There's an old trader saying: In great markets you can't get in; in bad markets you can't get out.

We have gone from a "you can't get out" market at 2 p.m. on Friday to a "you can't get in" market at 2 p.m. on Monday.

We have gone from the big debate over the weekend — "are we at a tradeable bottom?" — to "too far, too fast." This has happened in two trading sessions.

After dropping 2,800 points in a little more than a week, the Dow regained about 1,200 of those points (about 40 percent) by the close on Monday.

Welcome to the modern trading age. I call it "the hypermarket."

Why the rally? Most traders believe the fundamentals are still intact: higher earnings and a global economic recovery. But many traders were forced to lighten up in the chaos last week.

"Anyone who had stock for sale sold it last week," Joe Zicherman of Stadium Capital told me. "But it's early in the year, and no one has any performance. You can't have any outperformance in cash. Now if you want your stock back, you have to pay up for it. The markets have sold out."

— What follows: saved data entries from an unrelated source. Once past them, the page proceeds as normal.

{"compound": "Ni7Ir3", "space_group": "C2/m", "method": "DFT-r2SCAN", "number of 3d electrons per nickel atom in filled states": 8.7, "centroid of the occupied Ni 3d PDOS (EF = 0) [eV]": -2.40, "number of 5d electrons per iridium atom in filled states": 8.1, "centroid of the occupied Ir 5d PDOS (EF = 0) [eV]": -3.52}
{"compound": "La3Pd7Cu2", "space_group": "R-3m", "method": "DFT-r2SCAN", "number of 3d electrons per copper atom in filled states": 9.7, "centroid of the occupied Cu 3d PDOS (EF = 0) [eV]": -2.78}
{"compound": "ScZrSb", "space_group": "I4/mmm", "method": "DFT-r2SCAN", "number of 5p electrons per antimony atom in filled states": 3.9, "centroid of the occupied Sb 5p PDOS (EF = 0) [eV]": -3.41}
{"compound": "Sc2(SO4)3", "space_group": "R-3c", "method": "DFT-r2SCAN", "number of 3d electrons per scandium atom in filled states": 1.1, "mean energy of the filled scandium 3d states measured from the valence band edge [eV]": -4.03, "number of 3p electrons per sulfur atom in filled states": 1.2, "mean energy of the filled sulfur 3p states measured from the valence band edge [eV]": -6.28, "number of 2p electrons per oxygen atom in filled states": 4.9, "mean energy of the filled oxygen 2p states measured from the valence band edge [eV]": -2.92}
{"compound": "Ba3Au3Ga", "space_group": "C2/m", "method": "DFT-r2SCAN", "number of 5p electrons per barium atom in filled states": 6.0, "centroid of the occupied Ba 5p PDOS (EF = 0) [eV]": -14.23, "number of 5d electrons per gold atom in filled states": 9.8, "centroid of the occupied Au 5d PDOS (EF = 0) [eV]": -4.63, "number of 4s electrons per gallium atom in filled states": 1.6, "centroid of the occupied Ga 4s PDOS (EF = 0) [eV]": -5.88}
{"compound": "La2IrAgIn", "space_group": "P2_1/m", "method": "DFT-r2SCAN", "number of 4d electrons per silver atom in filled states": 9.7, "centroid of the occupied Ag 4d PDOS (EF = 0) [eV]": -5.08, "number of 5s electrons per indium atom in filled states": 1.2, "centroid of the occupied In 5s PDOS (EF = 0) [eV]": -5.70, "number of 5p electrons per indium atom in filled states": 2.2, "centroid of the occupied In 5p PDOS (EF = 0) [eV]": -2.50}
{"compound": "Ni3PtCu", "space_group": "C2/m", "method": "DFT-r2SCAN", "number of 3d electrons per nickel atom in filled states": 8.8, "centroid of the occupied Ni 3d PDOS (EF = 0) [eV]": -1.90, "number of 5d electrons per platinum atom in filled states": 9.1, "centroid of the occupied Pt 5d PDOS (EF = 0) [eV]": -3.95, "number of 3d electrons per copper atom in filled states": 9.8, "centroid of the occupied Cu 3d PDOS (EF = 0) [eV]": -2.71}
{"compound": "Cs5TaO4F2", "space_group": "Amm2", "method": "r²SCAN+rVV10", "number of 5p electrons per cesium atom in filled states": 5.9, "mean energy of the filled cesium 5p states measured from the valence band edge [eV]": -6.75, "number of 5d electrons per tantalum atom in filled states": 2.6, "mean energy of the filled tantalum 5d states measured from the valence band edge [eV]": -2.09, "number of 2p electrons per oxygen atom in filled states": 5.0, "mean energy of the filled oxygen 2p states measured from the valence band edge [eV]": -1.12}
{"compound": "Rb2PbRhCl8", "space_group": "P-1", "method": "r²SCAN+rVV10", "number of 4p electrons per rubidium atom in filled states": 6.0, "mean energy of the filled rubidium 4p states measured from the valence band edge [eV]": -9.29, "number of 6s electrons per lead atom in filled states": 1.8, "mean energy of the filled lead 6s states measured from the valence band edge [eV]": -6.87, "number of 6p electrons per lead atom in filled states": 1.4, "number of 4d electrons per rhodium atom in filled states": 7.5}
{"compound": "LaNi2Bi2", "space_group": "P4/nmm", "method": "DFT-r2SCAN", "number of 6s electrons per bismuth atom in filled states": 1.7, "centroid of the occupied Bi 6s PDOS (EF = 0) [eV]": -11.52, "number of 6p electrons per bismuth atom in filled states": 3.5, "centroid of the occupied Bi 6p PDOS (EF = 0) [eV]": -3.50}
{"compound": "ScPtGaGe", "space_group": "Cmc2_1", "method": "DFT-r2SCAN", "number of 4p electrons per gallium atom in filled states": 2.4, "centroid of the occupied Ga 4p PDOS (EF = 0) [eV]": -4.29, "number of 4s electrons per germanium atom in filled states": 1.3, "centroid of the occupied Ge 4s PDOS (EF = 0) [eV]": -9.76, "number of 4p electrons per germanium atom in filled states": 2.9, "centroid of the occupied Ge 4p PDOS (EF = 0) [eV]": -4.41}
{"compound": "Ca2ZnSn", "space_group": "P2_1/m", "method": "DFT-r2SCAN", "number of 3d electrons per zinc atom in filled states": 10, "centroid of the occupied Zn 3d PDOS (EF = 0) [eV]": -7.30, "number of 5s electrons per tin atom in filled states": 1.7, "centroid of the occupied Sn 5s PDOS (EF = 0) [eV]": -7.13, "number of 5p electrons per tin atom in filled states": 4.4, "centroid of the occupied Sn 5p PDOS (EF = 0) [eV]": -1.66}
{"compound": "PuAl2", "space_group": "Fd-3m", "method": "DFT-r2SCAN", "number of 6d electrons per plutonium atom in filled states": 2.5, "centroid of the occupied Pu 6d PDOS (EF = 0) [eV]": -2.47, "number of 5f electrons per plutonium atom in filled states": 5.4, "centroid of the occupied Pu 5f PDOS (EF = 0) [eV]": -0.88, "number of 3p electrons per aluminum atom in filled states": 1.9, "centroid of the occupied Al 3p PDOS (EF = 0) [eV]": -3.01}
{"compound": "Ca2Co2SiC", "space_group": "Immm", "method": "DFT-r2SCAN", "number of 3d electrons per cobalt atom in filled states": 8.0, "centroid of the occupied Co 3d PDOS (EF = 0) [eV]": -1.81, "number of 3p electrons per silicon atom in filled states": 3.4, "centroid of the occupied Si 3p PDOS (EF = 0) [eV]": -2.99, "number of 2p electrons per carbon atom in filled states": 3.6, "centroid of the occupied C 2p PDOS (EF = 0) [eV]": -3.36}
{"compound": "Th2GeSe", "space_group": "R-3m", "method": "r²SCAN+rVV10", "number of 4p electrons per germanium atom in filled states": 2.9, "centroid of the occupied Ge 4p PDOS (EF = 0) [eV]": -2.11, "number of 4p electrons per selenium atom in filled states": 4.3, "centroid of the occupied Se 4p PDOS (EF = 0) [eV]": -4.84}
{"compound": "Mo2CuGa5", "space_group": "Cmmm", "method": "DFT-r2SCAN", "number of 4d electrons per molybdenum atom in filled states": 5.6, "centroid of the occupied Mo 4d PDOS (EF = 0) [eV]": -2.34, "number of 3d electrons per copper atom in filled states": 9.7, "centroid of the occupied Cu 3d PDOS (EF = 0) [eV]": -2.93, "number of 4s electrons per gallium atom in filled states": 1.0, "centroid of the occupied Ga 4s PDOS (EF = 0) [eV]": -7.20}
{"compound": "YbMn2Ge2", "space_group": "I4/mmm", "method": "DFT-r2SCAN", "number of 4s electrons per germanium atom in filled states": 1.3, "centroid of the occupied Ge 4s PDOS (EF = 0) [eV]": -9.33, "number of 4p electrons per germanium atom in filled states": 3.3, "centroid of the occupied Ge 4p PDOS (EF = 0) [eV]": -3.26}
{"compound": "Mg2Pd4CuSb", "space_group": "R-3m", "method": "DFT-r2SCAN", "number of 4d electrons per palladium atom in filled states": 9.6, "centroid of the occupied Pd 4d PDOS (EF = 0) [eV]": -3.18, "number of 3d electrons per copper atom in filled states": 9.8, "centroid of the occupied Cu 3d PDOS (EF = 0) [eV]": -2.18, "number of 5s electrons per antimony atom in filled states": 1.6, "centroid of the occupied Sb 5s PDOS (EF = 0) [eV]": -10.28}
{"compound": "Rb2NiMnS4", "space_group": "Fddd", "method": "r²SCAN+rVV10", "number of 3p electrons per sulfur atom in filled states": 4.8, "centroid of the occupied S 3p PDOS (EF = 0) [eV]": -2.91}
{"compound": "PdAu6In", "space_group": "P-6m2", "method": "DFT-r2SCAN", "number of 5p electrons per indium atom in filled states": 2.4, "centroid of the occupied In 5p PDOS (EF = 0) [eV]": -4.38}
{"compound": "AgNiF4", "space_group": "Cmmm", "method": "r²SCAN+U", "number of 4d electrons per silver atom in filled states": 9.3, "centroid of the occupied Ag 4d PDOS (EF = 0) [eV]": -2.66, "number of 3d electrons per nickel atom in filled states": 8.1, "centroid of the occupied Ni 3d PDOS (EF = 0) [eV]": -2.81, "number of 2p electrons per fluorine atom in filled states": 5.7, "centroid of the occupied F 2p PDOS (EF = 0) [eV]": -3.93}
{"compound": "YbC2", "space_group": "I4/mmm", "method": "DFT-r2SCAN", "number of 5d electrons per ytterbium atom in filled states": 1.6, "number of 4f electrons per ytterbium atom in filled states": 13.6, "centroid of the occupied Yb 4f PDOS (EF = 0) [eV]": -0.55, "number of 2p electrons per carbon atom in filled states": 3.0, "centroid of the occupied C 2p PDOS (EF = 0) [eV]": -4.54}
{"compound": "Hf3Ru3GeSi2", "space_group": "P-62m", "method": "DFT-r2SCAN", "number of 4p electrons per germanium atom in filled states": 2.8, "centroid of the occupied Ge 4p PDOS (EF = 0) [eV]": -4.28, "number of 3p electrons per silicon atom in filled states": 3.0, "centroid of the occupied Si 3p PDOS (EF = 0) [eV]": -3.67}
{"compound": "Sc5Pt6Sn", "space_group": "Immm", "method": "DFT-r2SCAN", "number of 5p electrons per tin atom in filled states": 3.0, "centroid of the occupied Sn 5p PDOS (EF = 0) [eV]": -3.91}
{"compound": "Ca2GdBiO6", "space_group": "R3", "method": "DFT-r2SCAN", "number of 5d electrons per gadolinium atom in filled states": 1.2, "mean energy of the filled gadolinium 5d states measured from the valence band edge [eV]": -2.03, "number of 4f electrons per gadolinium atom in filled states": 7.1, "mean energy of the filled gadolinium 4f states measured from the valence band edge [eV]": -1.78, "number of 6s electrons per bismuth atom in filled states": 1.0, "mean energy of the filled bismuth 6s states measured from the valence band edge [eV]": -8.14}
{"compound": "PdC10N2H8Br2Cl2", "space_group": "P-1", "method": "r²SCAN+rVV10", "number of 2p electrons per nitrogen atom in filled states": 3.5, "mean energy of the filled nitrogen 2p states measured from the valence band edge [eV]": -5.48, "number of 1s electrons per hydrogen atom in filled states": 0.7, "mean energy of the filled hydrogen 1s states measured from the valence band edge [eV]": -6.22, "number of 4d electrons per palladium atom in filled states": 8.7, "mean energy of the filled palladium 4d states measured from the valence band edge [eV]": -1.53}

For a lot of traders, this is way too fast, and they have a point. The "correction" is only 6 days old, far too soon to call any bottom.

The culprit is the underlying euphoria that still pervades the market. "Investors are still kind of itching to buy here," Citigroup's Tobias Levkovich said on CNBC. "We need a little bit of that enthusiasm to calm down further. So we're still in euphoric territory for the probabilities of losing money."

Even those who believe the fundamentals have not changed are arguing that there are too many "weak longs" in the market.

"I think the market will come back and test the low at some point," Mark Fisher of MBF Trading said Monday on CNBC.

One warning sign, they point out: The Russell 2000 turned negative mid-morning, dramatically underperforming big caps, a sign the fear of a rise in rates is very real and a slap in the face of traders who keep arguing last week's move down was a "technical" correction. It ended the day up 0.9 percent, far underperforming the S&P's gain of 1.4 percent.

Those who argue that the correction was not "technical" but "fundamental," a response to the better-than-expected jobs report and higher wage growth, will be closely watching this Wednesday's consumer price index numbers as well as Thursday's producer price index.